Over the years Dad's hands suffered about every injury imaginable. He burned them, cut them, smashed them--just name it and Dad could show you the scars. His left hand bore the brunt of the abuse, as you can see in this shot of him holding Sooby in April 2010:


His ring finger was shriveled and stiff, and the nail end of his pinkie had been lopped off long ago. Still he was more adept with slightly over eight and a half fingers than most men are with a full ten. Dad's large hands fully matched his 6'4" frame, but he could manipulate a tiny eyeglass screwdriver with the best optician. There was virtually no tool those hands hadn't mastered.

My dad was one of those self-made, self-taught, self-sufficient miracle men of the Greatest Generation. Although never what you would call "rich," he worked in a relentless (albeit penny-pinching) fashion to make a comfortable life for our family of four. He left my mom with adequate resources for the rest of her life. I know that was no easy task, and I admire him greatly.

Although he was never one for fancy material possessions, Dad did love his vehicles, his guns, and his tools. One of the hardest things toward the end was watching him disperse some of these things among us. He sold us his pick-up with the thought that he could use it again if he was able. I watched with a lump in my throat as he presented son Teebo with a prized rifle.

But he was never able to bring himself to part with his massive collection of tools. It had taken him his whole life to get them, he said, and he just couldn't let them go. Somehow, they were integral to his identity, an extension of his very self.

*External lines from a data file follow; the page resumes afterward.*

Q: What does HSE06 give for monoclinic NbDyO4 (C2/c, No. 15)?
A: The hole mass (harmonic mean over directions) is 2.015 m_e and the largest spin moment on one atom is 4.945 μB.

Q: What does SevenNet-l3i5 (machine-learned potential) give for rhombohedral ordered Sn0.1875Ge0.75Si0.0625 (R3m, No. 160) ((0001) plane strained biaxially by -0.8%)?
A: The volume is 25.3 Å³ per atom.

Task: estimate the r2SCAN result for tetragonal CdSnPbSe3 (I4mm, No. 107) (keeping the PbSnZnSe3 lattice).
Answer: density of states within about 0.2 eV of the Fermi level 0.051 states/eV per atom

Task: estimate the LDA result for Mg8SSe7 (P3m1).
Answer: mean electron effective mass 0.19 electron masses

Task: estimate the r2SCAN result for SrMg6Al2 (P4/mmm) (+1.5% biaxial strain in the (001) plane, other dimensions held) (remark: doubtful).
Answer: density of states within about 0.2 eV of the Fermi level 0.353 states/eV per atom

Q: What does r2SCAN+D3(BJ)+SOC give for NbWS2Se2 (P-3m1)?
A: The density of states within about 0.4 eV of the Fermi level is 0.368 states/eV per atom.

Task: estimate the SevenNet-0 (machine-learned potential) result for tetragonal Al2PdFe (P4/mmm, No. 123) (keeping the FeNiAl2 lattice) (remark: without LO-TO splitting).
Answer: highest zone-center phonon frequency 459 cm⁻¹

Q: What does rMS-RPBEl give for tetragonal SnNiCu2 (P4/mmm, No. 123) (uniaxial ε_[110] = -4.5%, ε⊥ = 0)?
A: The density of states within about 0.2 eV of the Fermi level is 0.404 states/eV per atom, the mean Fermi velocity is 7.518 10⁵ m/s, the energy relative to the unstrained cell is 27.21 meV/atom and the uniaxial stress, positive in tension is -14.35 GPa.

Task: estimate the r2SCAN result for cubic AlAg2NaH6 (Fm-3m, No. 225).
Answer: calculated smallest direct gap 1.493 eV

Task: estimate the SevenNet-0 (machine-learned potential) result for tetragonal PtCo4Mn3 (P-4m2, No. 115).
Answer: elastic constant C44 63.64 GPa and Poisson's ratio (Hill average) 0.355

Task: estimate the PET-OMAD-S (machine-learned potential) result for trigonal Pd2MgCaSi2 (P-3m1, No. 164).
Answer: bulk modulus 86 GPa

Q: What does r2SCAN give for orthorhombic Co2Fe2Mn3 (Fmmm, No. 69)?
A: The volume is 12.8 Å³ per atom.

Q: What does r2SCANh give for Sn2ZnS2Se (Cmc21)?
A: The calculated band gap is 1.67 eV.

Q: What does MACE-MPA-0 (machine-learned potential) give for orthorhombic ordered Cu2ZnSi0.5Ge0.5Se2Te2 (Amm2, No. 38)?
A: The volume is 25.0 Å³ per atom.

Task: estimate the HSEsol result for Cu2SO4 (P2/c).
Answer: calculated band gap 2.42 eV

Task: estimate the PET-OMat-S (machine-learned potential) result for rhombohedral Sn2Si7C (R3m, No. 160) (remark: without LO-TO splitting).
Answer: highest zone-center phonon frequency 707 cm⁻¹

Task: estimate the PBEsol result for monoclinic ordered Hf0.5Zr0.5GeO4 (Cm, No. 8) (remark: doubtful).
Answer: hole mass (harmonic mean over directions) 2.301 m_e

Q: What does r2SCAN+D3(BJ)-ATM give for orthorhombic C2H6IAs (Pbca, No. 61)?
A: The mean electron effective mass is 1.25 electron masses.

Q: What does r2SCAN+SOC give for tetragonal GaRuMn2 (P4/mmm, No. 123) (keeping the Mn2FeGa lattice)?
A: The net magnetic moment is 1.73 μB per atom.
Measurements on GaRuMn2 (C1b, F-43m) find a saturation moment per atom of 0.1 μB (cubic film).

Task: estimate the PBEsol result for cubic AgFr2Cl6 (Fm-3m, No. 225) (at 6 GPa).
Answer: volume 23.7 Å³ per atom

Q: What does LDA give for Sn3Pb5O8 (Cm) (remark: doubtful: it includes the strain energy of another functional's geometry)?
A: The formation energy is -1.43 eV per atom.

Q: What does PBEsol give for La5V2O12 (C2/m) (no spin)?
A: The volume is 14.5 Å³ per atom.

Task: estimate the HSE06+D3(BJ) result for TiS2 (C2/m).
Answer: calculated band gap 1.05 eV
Experiment gives TiS2 (C6, P-3m1) an optical gap of 0.7 eV (298 K, Ti1+xS2, x near 0).

Task: estimate the r2SCAN result for Hg3SSe2 (P3m1).
Answer: volume 28.5 Å³ per atom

"Man is a tool-using animal," said Thomas Carlyle, a Scottish essayist from the 1800s. "Without tools he is nothing; with tools he is all."  I'm sure Dad never read Carlyle, but at some level it is clear that the two of them were on the same page.

Over the past almost-three years, it has been hard to watch those tools walk away box by box or one by one from our garage sales. Neither Mom nor I had any clue about what many of them were.

But I can never look at the tools without picturing those hands that encircled or gripped or maneuvered them--those hands that were somehow able to work wonders.